EXCERPTED PASSAGE
Lobbying is Ridiculously Profitable, Enraging Study Says
Lobbyists who grease the wheels of government can sleep well at night: A study shows that businesses that use intense lobbying get a return on their investment that is "comparable to the returns of the most blistering hedge fund." They also probably can sleep well because they own nice, expensive matresses. The Economist reports that an investment-research firm created an index to track how profitable the act of lobbying is compared to broader markets. The so-called "Lobbyist Index" has outpaced the "S&P500 by 11% a year since 2002." The good news is that this proves government can make people rich. The bad news is that the government can only make people who hire lobbyists rich.
According to one study that influenced the index, the return on lobbying costs "was $220 for each $1 spent." What is intriguing about this index is that different places lobby for different reasons. Tim Worstall of Forbes points out that "one sector, one company, might be lobbying in order to gain an advantage whilst others may well be lobbying in order to avoid having a disadvantage placed upon them. I'd certainly put the tobacco companies in that second class, while perhaps solar cell manufacturers could be in the first." What they have in common is a high return on their investment.
How can normal people use this information to their advantage? If you think about it, taxpayers are essentially lobbyists who have no choice but to lobby. Despite this, normal Americans hardly see any return on their investment, let alone $220 for every dollar spent. It's because we're doing it wrong. This upcoming April 15th, pay your taxes over a nice steak dinner with your congressperson. If you have access to a boat, take them out for deep sea fishing. Really lobby the hell out of 'em. Hopefully, in their confusion, they'll treat your money like it was coming from a special interest group and actually pass some legislation that works in your favor.

HOW TO COMPLETE THIS TASK
Use the article on lobbying profits to answer these questions.
1. By how much a year has the "Lobbyist Index" outpaced the "S&P500" since 2002?
2. Which companies would Tim Worstall of Forbes certainly put in the second class?
3. On what date does the article tell readers to pay their taxes over a nice steak dinner?

RECORDED DATA
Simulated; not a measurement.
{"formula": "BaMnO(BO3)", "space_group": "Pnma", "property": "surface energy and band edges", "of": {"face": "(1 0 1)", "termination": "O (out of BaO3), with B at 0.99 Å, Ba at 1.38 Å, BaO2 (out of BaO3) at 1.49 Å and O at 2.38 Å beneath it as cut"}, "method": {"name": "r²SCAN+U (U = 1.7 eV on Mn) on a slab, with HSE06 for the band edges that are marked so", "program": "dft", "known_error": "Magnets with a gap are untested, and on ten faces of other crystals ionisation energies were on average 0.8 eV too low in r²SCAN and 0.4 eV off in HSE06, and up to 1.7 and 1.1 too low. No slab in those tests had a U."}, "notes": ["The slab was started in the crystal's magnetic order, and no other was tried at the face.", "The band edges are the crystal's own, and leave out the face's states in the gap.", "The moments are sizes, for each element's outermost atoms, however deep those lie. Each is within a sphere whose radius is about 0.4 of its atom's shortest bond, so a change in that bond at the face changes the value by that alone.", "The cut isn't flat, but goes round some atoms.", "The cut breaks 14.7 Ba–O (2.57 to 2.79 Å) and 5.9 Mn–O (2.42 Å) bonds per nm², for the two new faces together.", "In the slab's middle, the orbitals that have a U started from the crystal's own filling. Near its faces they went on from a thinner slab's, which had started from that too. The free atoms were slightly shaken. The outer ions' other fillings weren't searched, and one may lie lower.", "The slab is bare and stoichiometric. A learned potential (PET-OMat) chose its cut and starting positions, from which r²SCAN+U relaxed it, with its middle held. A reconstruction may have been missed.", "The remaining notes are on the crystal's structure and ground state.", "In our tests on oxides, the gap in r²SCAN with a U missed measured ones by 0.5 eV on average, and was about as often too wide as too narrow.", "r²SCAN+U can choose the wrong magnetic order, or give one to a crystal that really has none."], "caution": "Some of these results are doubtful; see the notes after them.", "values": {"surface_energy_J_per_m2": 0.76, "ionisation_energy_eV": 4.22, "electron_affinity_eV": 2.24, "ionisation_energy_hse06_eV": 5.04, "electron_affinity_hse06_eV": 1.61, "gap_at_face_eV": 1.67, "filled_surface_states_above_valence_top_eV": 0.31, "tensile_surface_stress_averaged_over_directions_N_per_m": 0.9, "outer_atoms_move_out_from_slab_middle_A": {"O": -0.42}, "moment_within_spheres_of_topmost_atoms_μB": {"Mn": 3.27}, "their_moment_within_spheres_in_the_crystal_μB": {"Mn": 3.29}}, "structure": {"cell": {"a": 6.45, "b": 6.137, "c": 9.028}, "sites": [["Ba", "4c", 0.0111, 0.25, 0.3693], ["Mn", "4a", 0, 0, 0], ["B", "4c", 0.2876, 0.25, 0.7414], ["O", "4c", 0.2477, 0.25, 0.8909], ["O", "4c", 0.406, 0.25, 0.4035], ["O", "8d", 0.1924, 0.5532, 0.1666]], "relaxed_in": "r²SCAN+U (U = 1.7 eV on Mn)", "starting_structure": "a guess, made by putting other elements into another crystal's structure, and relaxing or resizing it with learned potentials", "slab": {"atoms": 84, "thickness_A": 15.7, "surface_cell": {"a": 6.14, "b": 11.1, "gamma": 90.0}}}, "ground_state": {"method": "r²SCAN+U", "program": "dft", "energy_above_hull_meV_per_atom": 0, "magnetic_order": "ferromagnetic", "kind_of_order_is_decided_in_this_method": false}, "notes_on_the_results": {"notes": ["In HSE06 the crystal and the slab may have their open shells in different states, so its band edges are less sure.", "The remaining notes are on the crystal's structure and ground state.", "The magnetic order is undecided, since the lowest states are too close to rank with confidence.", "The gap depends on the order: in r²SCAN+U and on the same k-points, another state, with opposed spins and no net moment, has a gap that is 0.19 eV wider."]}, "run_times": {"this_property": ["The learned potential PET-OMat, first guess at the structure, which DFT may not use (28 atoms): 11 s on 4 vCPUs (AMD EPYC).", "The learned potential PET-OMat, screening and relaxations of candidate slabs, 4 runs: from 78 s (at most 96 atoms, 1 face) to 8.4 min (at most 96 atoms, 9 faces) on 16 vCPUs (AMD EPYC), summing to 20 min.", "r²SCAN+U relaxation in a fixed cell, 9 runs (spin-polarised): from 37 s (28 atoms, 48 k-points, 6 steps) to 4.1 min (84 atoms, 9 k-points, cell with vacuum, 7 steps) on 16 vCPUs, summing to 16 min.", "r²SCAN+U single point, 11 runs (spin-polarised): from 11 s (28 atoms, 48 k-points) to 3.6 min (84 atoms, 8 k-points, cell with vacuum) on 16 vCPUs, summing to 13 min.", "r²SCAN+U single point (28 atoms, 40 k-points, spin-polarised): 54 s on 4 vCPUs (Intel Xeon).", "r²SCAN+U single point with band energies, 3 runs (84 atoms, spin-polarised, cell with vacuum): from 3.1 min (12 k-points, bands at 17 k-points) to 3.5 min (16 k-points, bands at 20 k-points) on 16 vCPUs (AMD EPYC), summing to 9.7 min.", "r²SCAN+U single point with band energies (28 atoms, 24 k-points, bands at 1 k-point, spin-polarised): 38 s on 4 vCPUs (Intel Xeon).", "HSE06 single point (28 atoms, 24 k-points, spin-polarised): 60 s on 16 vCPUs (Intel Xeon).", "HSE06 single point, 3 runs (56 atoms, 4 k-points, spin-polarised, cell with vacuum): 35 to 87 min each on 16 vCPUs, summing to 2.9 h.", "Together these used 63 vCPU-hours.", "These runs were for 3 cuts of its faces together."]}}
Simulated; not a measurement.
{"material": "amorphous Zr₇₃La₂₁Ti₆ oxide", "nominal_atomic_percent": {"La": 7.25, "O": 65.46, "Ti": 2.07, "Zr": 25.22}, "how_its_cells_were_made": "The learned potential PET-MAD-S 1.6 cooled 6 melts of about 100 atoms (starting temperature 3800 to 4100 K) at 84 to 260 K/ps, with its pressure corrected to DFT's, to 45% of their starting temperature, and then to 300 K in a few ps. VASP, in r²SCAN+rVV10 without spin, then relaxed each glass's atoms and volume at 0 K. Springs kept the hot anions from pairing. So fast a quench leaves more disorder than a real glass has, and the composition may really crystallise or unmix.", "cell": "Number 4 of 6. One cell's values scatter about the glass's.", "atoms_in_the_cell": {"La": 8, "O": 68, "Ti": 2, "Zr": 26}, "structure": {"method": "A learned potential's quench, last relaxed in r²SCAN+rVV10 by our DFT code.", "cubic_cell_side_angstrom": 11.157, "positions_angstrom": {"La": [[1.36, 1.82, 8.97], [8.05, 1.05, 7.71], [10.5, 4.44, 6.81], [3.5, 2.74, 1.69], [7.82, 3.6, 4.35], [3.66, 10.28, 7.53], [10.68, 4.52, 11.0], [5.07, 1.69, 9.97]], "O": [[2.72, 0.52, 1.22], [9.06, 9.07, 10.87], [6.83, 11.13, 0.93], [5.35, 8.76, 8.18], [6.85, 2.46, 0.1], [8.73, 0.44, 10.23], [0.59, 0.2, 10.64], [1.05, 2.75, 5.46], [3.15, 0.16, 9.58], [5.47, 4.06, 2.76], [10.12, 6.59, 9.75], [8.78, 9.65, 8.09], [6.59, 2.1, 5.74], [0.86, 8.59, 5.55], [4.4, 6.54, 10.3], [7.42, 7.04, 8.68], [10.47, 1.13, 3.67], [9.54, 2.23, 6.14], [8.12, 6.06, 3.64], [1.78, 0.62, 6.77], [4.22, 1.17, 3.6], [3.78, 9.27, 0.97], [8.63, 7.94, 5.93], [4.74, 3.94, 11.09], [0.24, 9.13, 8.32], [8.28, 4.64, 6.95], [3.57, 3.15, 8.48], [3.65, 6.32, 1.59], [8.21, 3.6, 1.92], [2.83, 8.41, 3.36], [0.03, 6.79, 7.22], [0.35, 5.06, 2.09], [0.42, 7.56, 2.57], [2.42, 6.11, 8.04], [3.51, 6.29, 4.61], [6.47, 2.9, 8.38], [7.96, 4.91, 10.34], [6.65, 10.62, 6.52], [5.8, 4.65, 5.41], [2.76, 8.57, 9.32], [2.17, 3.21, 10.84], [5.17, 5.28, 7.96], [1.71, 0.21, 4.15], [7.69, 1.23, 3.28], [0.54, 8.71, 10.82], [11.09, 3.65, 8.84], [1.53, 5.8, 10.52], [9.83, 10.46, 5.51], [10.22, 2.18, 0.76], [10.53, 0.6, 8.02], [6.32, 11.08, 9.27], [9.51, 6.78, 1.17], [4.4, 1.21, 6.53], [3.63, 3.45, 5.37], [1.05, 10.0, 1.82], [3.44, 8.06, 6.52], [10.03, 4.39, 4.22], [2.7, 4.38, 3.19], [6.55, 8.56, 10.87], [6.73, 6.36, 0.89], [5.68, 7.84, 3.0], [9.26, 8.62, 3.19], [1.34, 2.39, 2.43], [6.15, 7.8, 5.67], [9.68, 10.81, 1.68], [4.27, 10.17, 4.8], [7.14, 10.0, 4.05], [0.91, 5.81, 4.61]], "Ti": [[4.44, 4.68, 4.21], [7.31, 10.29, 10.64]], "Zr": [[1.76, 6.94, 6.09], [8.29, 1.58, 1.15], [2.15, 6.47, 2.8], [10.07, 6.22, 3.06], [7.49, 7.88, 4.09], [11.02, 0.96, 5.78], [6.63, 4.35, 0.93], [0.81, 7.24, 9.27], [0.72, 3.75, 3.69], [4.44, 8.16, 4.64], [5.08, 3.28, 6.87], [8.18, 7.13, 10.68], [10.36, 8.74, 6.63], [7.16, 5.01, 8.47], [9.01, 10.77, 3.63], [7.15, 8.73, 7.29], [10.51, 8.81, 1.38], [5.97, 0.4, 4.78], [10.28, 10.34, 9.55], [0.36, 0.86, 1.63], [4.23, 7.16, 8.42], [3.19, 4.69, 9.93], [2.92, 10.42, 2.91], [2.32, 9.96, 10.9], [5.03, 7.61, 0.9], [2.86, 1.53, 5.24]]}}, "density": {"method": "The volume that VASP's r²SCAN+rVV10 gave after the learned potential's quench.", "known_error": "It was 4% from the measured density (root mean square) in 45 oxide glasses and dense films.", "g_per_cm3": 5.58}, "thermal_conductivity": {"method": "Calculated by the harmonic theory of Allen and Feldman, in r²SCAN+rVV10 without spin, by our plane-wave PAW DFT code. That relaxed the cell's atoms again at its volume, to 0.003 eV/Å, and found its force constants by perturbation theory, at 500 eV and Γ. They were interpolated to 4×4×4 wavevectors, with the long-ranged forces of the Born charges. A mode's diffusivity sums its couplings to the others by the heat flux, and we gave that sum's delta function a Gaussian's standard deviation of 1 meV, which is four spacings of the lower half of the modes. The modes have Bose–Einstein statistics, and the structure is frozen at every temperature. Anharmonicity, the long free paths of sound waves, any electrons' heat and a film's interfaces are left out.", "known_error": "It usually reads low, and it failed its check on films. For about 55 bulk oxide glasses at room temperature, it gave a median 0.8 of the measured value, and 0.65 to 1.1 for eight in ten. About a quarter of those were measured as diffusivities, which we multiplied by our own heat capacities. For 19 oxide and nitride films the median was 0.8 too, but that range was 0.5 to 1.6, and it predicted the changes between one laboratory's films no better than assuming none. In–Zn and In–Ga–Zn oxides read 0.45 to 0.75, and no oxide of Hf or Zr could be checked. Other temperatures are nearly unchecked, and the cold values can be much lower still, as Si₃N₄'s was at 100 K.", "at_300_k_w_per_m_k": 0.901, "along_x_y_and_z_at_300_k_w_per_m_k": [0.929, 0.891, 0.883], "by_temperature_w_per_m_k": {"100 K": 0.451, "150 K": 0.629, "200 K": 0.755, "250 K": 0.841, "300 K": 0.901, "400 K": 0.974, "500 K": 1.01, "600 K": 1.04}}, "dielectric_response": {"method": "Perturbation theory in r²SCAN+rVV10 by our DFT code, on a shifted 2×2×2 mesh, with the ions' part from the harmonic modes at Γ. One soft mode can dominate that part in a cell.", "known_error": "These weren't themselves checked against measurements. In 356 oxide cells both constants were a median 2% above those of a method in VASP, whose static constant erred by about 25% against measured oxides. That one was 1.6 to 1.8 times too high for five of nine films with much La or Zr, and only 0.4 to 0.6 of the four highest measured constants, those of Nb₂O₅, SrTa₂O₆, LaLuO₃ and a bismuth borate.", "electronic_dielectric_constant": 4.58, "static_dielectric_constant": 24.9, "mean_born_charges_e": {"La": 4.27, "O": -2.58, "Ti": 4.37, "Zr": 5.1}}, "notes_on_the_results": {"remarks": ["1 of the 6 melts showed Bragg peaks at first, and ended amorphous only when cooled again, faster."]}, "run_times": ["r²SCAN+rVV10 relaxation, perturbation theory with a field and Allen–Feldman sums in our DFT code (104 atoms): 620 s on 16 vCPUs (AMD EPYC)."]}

WRITTEN ANSWER
1. It has outpaced the "S&P500" by 11% a year.
2. He would certainly put the tobacco companies in that class.
3. It tells them to do so on April 15th.